White walls are very common in real life and seem to be rarely used on film..............and I think I am beginning to see why.

Could you comment on this and explain how you handle white rooms?


Thanks much,

kaos
 
There has been some conversation about this in the past.

Tomorrow (read 6 hours from now) I will be shooting the next two days of my current feature in a tiny white walled, ugly apartment. It is so small the AD refers to it as "the closet".

I will post details, etc about how I tried to make it look interesting (hopefully I will).

In the meantime, I am sure David has plenty of good advice (the short answer will be - paint the walls).


Kevin Zanit
 
Thanks so much Kevin.........

I would love any insight you could provide.





kaos
 
Paint the walls.

Honestly, paint is one of the cheapest and most effective ways of adding production value, plus it immediately brings up the second issue: what color? And this allows you new ways to express yourself creatively.

White rooms are the curse of the low-budget filmmaker -- especially if you are shooting in video. Only occasionally does it make sense creatively (the starkness.)

I get into more arguments with line producers over painting locations. Even on my last movie, with a six million dollar budget, the line producer told the production designer, director, and myself that we could not afford to paint a living room inside a small house in the movie where the main character lives. Our production designer had to promise him that it could be done for the budget. I couldn't believe it because I've painted rooms on movies with 1/10th of that budget.

How to deal with white walls? Dress out as much of the white as you can, get the actors as far away from the walls as possible so you can flag the light off of the walls. Shoot angles away from the biggest areas of flat white wall -- shoot towards open doors, windows, etc. -- anything to add depth.
 
Well I just got home from a long day of shooting in a disgustingly small white location (with one more day to go). The room was so small we had trouble using wall spreaders because even trying to get them into the room was a challenge.

Painting was not an option because the walls are very old and textured in such a way that the production designer did not feel he would be able to paint them back properly.

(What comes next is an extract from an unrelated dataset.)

gas-phase protolysis Ru(dmpd)2 + HCl → Ru(dmpd)Cl + Hdmpd, Hdmpd: 2,4-dimethyl-1,3-pentadiene, dmpd: 2,4-dimethylpentadienyl | r²SCAN-D4//ωB97X-D3(BJ) (remark: the same calculation in ωB97M-V missed its lab check on activation energies) | enthalpy of the singlet transition state for step 2 of 2 relative to the separated reactants at 298 K: 32.8 kJ mol⁻¹
gas-phase oxidative addition IrCp(CO) + SiH4 → IrH(SiH3)Cp(CO) | PW6B95-D3(BJ)//ωB97X-D3(BJ) (remark: the same calculation in ωB97M-V missed its lab check on activation energies; part of the path wasn't followed, so the barrier may be higher; strong spin-orbit coupling is left out) | transition-state enthalpy at 298 K (relative to the separated reactants, triplet path): -0.7 kJ/mol
gas-phase formation of WClF5 and TiCl3F from WF6 and TiCl4 via ligand exchange | PBE0-D3(BJ)//ωB97X-D3(BJ) (remark: not checked against measurements) | enthalpy of the singlet transition state for step 1 of 2 relative to the separated reactants at 298 K: 58.4 kJ mol⁻¹
protonolysis reaction MoO2I2(g) + N2H4(g) → MoO2(NH2NH)I(g) + HI(g) | CCSD(T)//ωB97X-D3(BJ) (remark: the same calculation in ωB97M-V missed its lab check on activation energies; its basis overbinds saddles with such heavy atoms, so the barrier is probably too low) | enthalpy of the singlet transition state for step 1 of 2 relative to the separated reactants at 298 K: 0.0 kJ mol⁻¹
gas-phase ligand exchange RuCp2 + AlH3 → RuHCp + AlH2Cp | PW6B95-D3(BJ)//ωB97X-D3(BJ) (remark: not checked against measurements; one step's saddle wasn't found in DFT) | enthalpy of the singlet transition state for step 1 of 2 relative to the separated reactants at 298 K: 63.3 kJ mol⁻¹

This location was originally supposed to be on a stage, but at the last minute money changed and we were stuck here.

It actually went much better than I expected, and was much less trouble than it should have been.

The biggest factor was that the art department was able to really dress the walls with old grungy cardboard, thus darkening the surroundings (the character is a weird artist).

I have some pictures, but none are particularly interesting, or helpful.

It was a day scene, and the room has two large windows. I lit essentially only from these windows, with very soft light with a fast fall off to help keep it off the walls. I put light diffusion on the windows, and then some light diffusion on the actual units. I used two units, hitting different areas of the room. Then I took a 2x4 Kino on wall spreaders in the middle of the room pointing fairly downward.

This arrangement worked for most of the coverage, but when I needed some tweaking for close ups I used a 4x4 Kino with Opal on it.

It worked pretty well. I think the key was breaking up the walls, having the lights fall off quickly, and properly cutting them.

I expect to use negative fill in situations such as this one, but I actually did not need to today. I think it was the cardboard.